San Diego State's solution was to do none of these things and just leave 88 undefended, which I guess is a strategy. Nick Holt approves.
No defender goes out with ASJ, so Keith Price hits him immediately, and the Huskies take an easy gain of 7 or 8 yards. Simple right? Wrong. We're only at the entrance of this wormhole.
The interesting thing about this play is not ASJ: it's everybody else. Except for ASJ and Price, every other Husky player is executing a run play. The line fires out and blocks zone right, Bishop Sankey is following them, while Jaydon Mickens and Cody Bruns have no interest in running routes. Mickens is far more concerned about the man he is (probably) supposed to block, to the point that he misses the snap of the ball.
Notice, the man that was over Mickens moved in to blitz, and Mickens pointed at him (it's hard to see, I know, but if you can't tell just take my word for it). He was so focused on that defender that while everyone else had already started moving, Mickens hasn't. Now, if this were a pass play Mickens would be salivating because there's no defender near him. He's wide open pretty much regardless of the route he runs, and would be anxious for the snap.

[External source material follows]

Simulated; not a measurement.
{"formula": "LiAg3HfS4", "space_group": "P-43m", "property": "relaxed structure and formation energy", "method": {"name": "r²SCAN", "program": "dft", "known_error": "On compounds other than oxides and halides in our tests, it missed measured formation enthalpies by 0.06 eV per atom and volumes by 1.6% on average. Its competing phases and elements may have used any of our builds. Put on one zero, their energies agreed within 0.13 meV per atom in nine of ten, but about one magnetic run in fifty ended in another state."}, "notes": ["A learned potential took the relaxation's first steps, and DFT finished it. No distortion of lower symmetry was looked for, except any that an order of spins or orbitals brings, so the crystal may be unstable against one.", "The values with spin–orbit coupling rest on a further run, with no atom moved. All the others leave it out.", "The hull is built from a list of measured and predicted phases of these elements, in the same method. Most of those were relaxed by a learned potential and then loosely by DFT, which in a few left the potential's cell as it was.", "In our tests the cohesive energies of 22 transition metals missed by 0.4 eV per atom on average, and a compound carries its elements' errors in proportion.", "The formation energy is relative to bcc Li, fcc Ag, hcp Hf and orthorhombic S₈.", "Our list of phases has no other structure of this formula, so none was compared.", "r²SCAN puts Cu's and Ag's filled d levels too high, so such a compound's gap is typically 0.6 to 1.1 eV too narrow, and can close."], "values": {"formation_energy_eV_per_atom": -0.845, "energy_above_hull_meV_per_atom": 98, "cohesive_energy_eV_per_atom": 4.0, "band_gap_eV": 1.83, "gap_is_direct": false, "least_direct_gap_eV": 2.17, "density_g_per_cm3": 4.88, "volume_Å3_per_atom": 24.09, "magnetic_order": "none", "formation_energy_with_spin_orbit_eV_per_atom": -0.843, "band_gap_with_spin_orbit_eV": 1.78, "least_direct_gap_with_spin_orbit_eV": 2.08, "dimensions_of_bonding": 3, "is_polar": false, "nearest_neighbours_Å": {"Hf–S": 2.44, "Ag–S": 2.55, "Li–S": 2.77}, "neighbours": {"Li": "4 S at 2.77 Å [LiS₄ tetrahedron]", "Ag": "4 S at 2.55 Å and 2 Hf at 3.00 Å [AgS₄ tetrahedron, angles 102 to 113°]", "Hf": "4 S at 2.44 Å and 6 Ag at 3.00 Å [HfS₄ tetrahedron]", "S": "1 Hf at 2.44 Å, 3 Ag at 2.55 Å and 1 Li at 2.77 Å"}, "lowest_mixture_of_other_formulas": [{"formula": "Ag2S", "space_group": "Cmcm", "share_of_atoms": 0.5, "formation_energy_eV_per_atom": -0.125, "structure_is_from": "the Materials Project"}, {"formula": "Li2HfS3", "space_group": "C2/m", "share_of_atoms": 0.333, "formation_energy_eV_per_atom": -1.739, "structure_is_from": "Alexandria"}, {"formula": "HfS2", "space_group": "P-3m1", "share_of_atoms": 0.167, "formation_energy_eV_per_atom": -1.804, "structure_is_from": "the Materials Project"}], "energy_above_that_mixture_meV_per_atom": 98}, "structure": {"cell": {"a": 6.007}, "sites": [["Li", "1a", 0, 0, 0], ["Ag", "3c", 0, 0.5, 0.5], ["Hf", "1b", 0.5, 0.5, 0.5], ["S", "4e", 0.2659, 0.2659, 0.2659]], "relaxed_in": "r²SCAN", "before_relaxation": {"source": "a calculated one from the Open Quantum Materials Database", "space_group": "P-43m", "cell": {"a": 6.017}, "sites": [["Li", "1a", 0, 0, 0], ["Ag", "3c", 0, 0.5, 0.5], ["Hf", "1b", 0.5, 0.5, 0.5], ["S", "4e", 0.2648, 0.2648, 0.2648]]}}, "notes_on_the_results": {"notes": ["Through its 4 S, Li shares corners with 12 Ag and 4 Hf. Through its 4 S, Ag shares edges with 2 Hf, and corners with 4 Li and 8 Ag (Ag–S–Ag 113°). Through its 4 S, Hf shares edges with 6 Ag, and corners with 4 Li.", "No moments survive from a start with parallel spins.", "The band gap is indirect, from R to Γ. The least direct gap lies at Γ."]}, "run_times": {"relaxation_and_ground_state": ["The learned potential PET-MAD, first guess at the structure, which DFT may not use (9 atoms): 13 s on 4 vCPUs (Intel Xeon).", "r²SCAN single point, 3 runs (9 atoms): from 6 s (32 k-points) to 9 s (256 k-points) on 4 vCPUs (Intel Xeon), summing to 23 s.", "r²SCAN relaxation (9 atoms, 54 k-points, 5 steps): 10 s on 4 vCPUs (Intel Xeon).", "r²SCAN single point with band energies, 2 runs (9 atoms, 54 k-points): 7 s (bands at 4 k-points) and 10 s (bands at 19 k-points) on 4 vCPUs (Intel Xeon).", "r²SCAN+SOC single point with band energies (9 atoms, 32 k-points, bands at 8 k-points): 17 s on 4 vCPUs (Intel Xeon).", "Together these used 5.3 vCPU-minutes."]}}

What we're looking at is a packaged play, essentially an option of the outside linebacker over ASJ. If the defender follows him on the motion then the Huskies run the zone and take advantage of fewer defenders in the box, the wider running lanes, and a possible huge cutback to where that linebacker would have vacated. If nobody steps up and covers ASJ, then they run the play we saw.
This is the evolution of modern football: plays where whatever the defense does they're wrong. If Steve Sarkisian left plays in the bag for LSU (and I believe he did), these types of plays that either get the ball into the hands of playmakers like ASJ and Kasen Willliams or open up things for the other guys are what I want to see.